When your children are young you are the most important person to them and they want you all to themselves. They do not want to share you; especially with a sibling [some of you may notice that a very young child may also get upset or try to come in the middle, when parents show affection or are even talking to each other! This again is because they want you all to themselves! Most toddlers do not know how to share!]
Other reasons for SR could be their personalities, smaller age gap and same gender [not to say that brothers and sisters do not fight, but many experts report that same gender siblings may fight more intensely and frequently!] Or perhaps your kids are just bored so they pick on each other as entertainment!

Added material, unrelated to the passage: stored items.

Output of a DFT surrogate

With ML-r²SCAN+rVV10 with HSE06 band edges, we obtain for cadmium cyanamide (01-12) on arsenic triselenide (010) a valence band step from As2Se3 to CdCN2 of 0.15 eV.

Calculations on the (02-1) face of triclinic H6IrI11 in No. 2 with ML-r²SCAN+rVV10 yield an E_surf of 0.16 J/m^2.

Calculations on triclinic RbYScUInF12 in No. 2 with ML-r²SCAN+U yield a me* of 30 m_0.

Calculations on amorphous 38.9In2O3·32.1SiO2·13.7Al2O3·15.3SnO2 with ML-r²SCAN+rVV10 (remark: a learned potential made the glass) yield a mass density of 5.31 g/cm³.

With ML-r2SCAN, we obtain for crystalline MoTc in contact with amorphous alumina (remark: a learned potential made the glass) a work of separation W_sep without relaxation of 2.25 J/m^2.

With ML-r²SCAN with hybrid band edges, we obtain for amorphous Zr0.8Dy0.2O1.9 on InP (remark: a learned potential made the glass; this method failed a lab check; 4f levels left out) a conduction band step from InP to Zr0.8Dy0.2O1.9 of 2.19 eV.

With ML-HSE06, we obtain for rhombohedral Na3GdBr3Cl3 in No. 146 a predicted band gap of 5.50 eV.

With ML-r2SCAN, we obtain for rhombohedral ordered MgTe0.25Se0.75 in No. 160 a direction-averaged phonon thermal conductivity of the isotopically pure crystal at 300 K from the Boltzmann transport equation with r2SCAN of 12.9 W m-1 K-1.

With ML-r2SCAN, we obtain for Ti and H on each other's sites in Ti8NH2 in P-3m1 (charge: 0) an E_f (close antisite pair) of 2.41 eV.

With ML-r²SCAN with HSE06 band edges, we obtain for Ba vacancy in BaCuSbSe3 in Pbam (remark: further charges may be stable) a (1-/0) thermodynamic transition level above the valence band edge of 0.04 eV.

Calculations on monoclinic TlAlTe3 in No. 9 with ML-r²SCAN and r²SCAN+rVV10 yield a low-frequency dielectric constant of 20.2.

Calculations on amorphous 52.3ZnO·31.4SiO2·11.6In2O3·4.7Ga2O3 with ML-r²SCAN+rVV10 (remark: a learned potential made the glass) yield a mass density of 4.84 g/cm³.

With ML-r2SCAN, we obtain for LaPd3/indium arsenide (100) an interface energy of 0.04 J/m^2.

Calculations on Na2AlBiTe4S12 in P2/c with ML-r2SCAN yield an electronic part of the relative permittivity at the r²SCAN level of 8.4.

Calculations on monoclinic SnO2Cl2·3H2O in No. 14 with ML-r²SCAN+rVV10 yield a hole effective mass of 10.8 m_0.

With ML-HSE06, we obtain for the (110) face of monoclinic calcium pyrovanadate in No. 12 (from the bulk band edges) a valence band maximum below the vacuum level of 7.99 eV.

Now, let’s look at THREE Practical Parenting Solutions for SR:
Parent-Child WE Time – let us start with attacking the main cause of SR! Take out time to spend alone ‘WE’ time with each child, doing a ‘special’ activity just with him/her. This meets their need for undivided parental attention. Perhaps each parent can take turns with each child. Do something that is meaningful yet fun with each of your children, for example my husband and son may cook up an exotic dish together…while my daughter and I love baking cupcakes together…or my husband and daughter would play board games together and my son and I attack puzzles together! As a family come up with your own special routine and rituals for Parent-Child ‘WE’ time. Also, stay away from comparing your children with each other, instead point out each of their unique strengths and help them take pride in that. This builds their esteem and reduces possible jealously towards their sibling.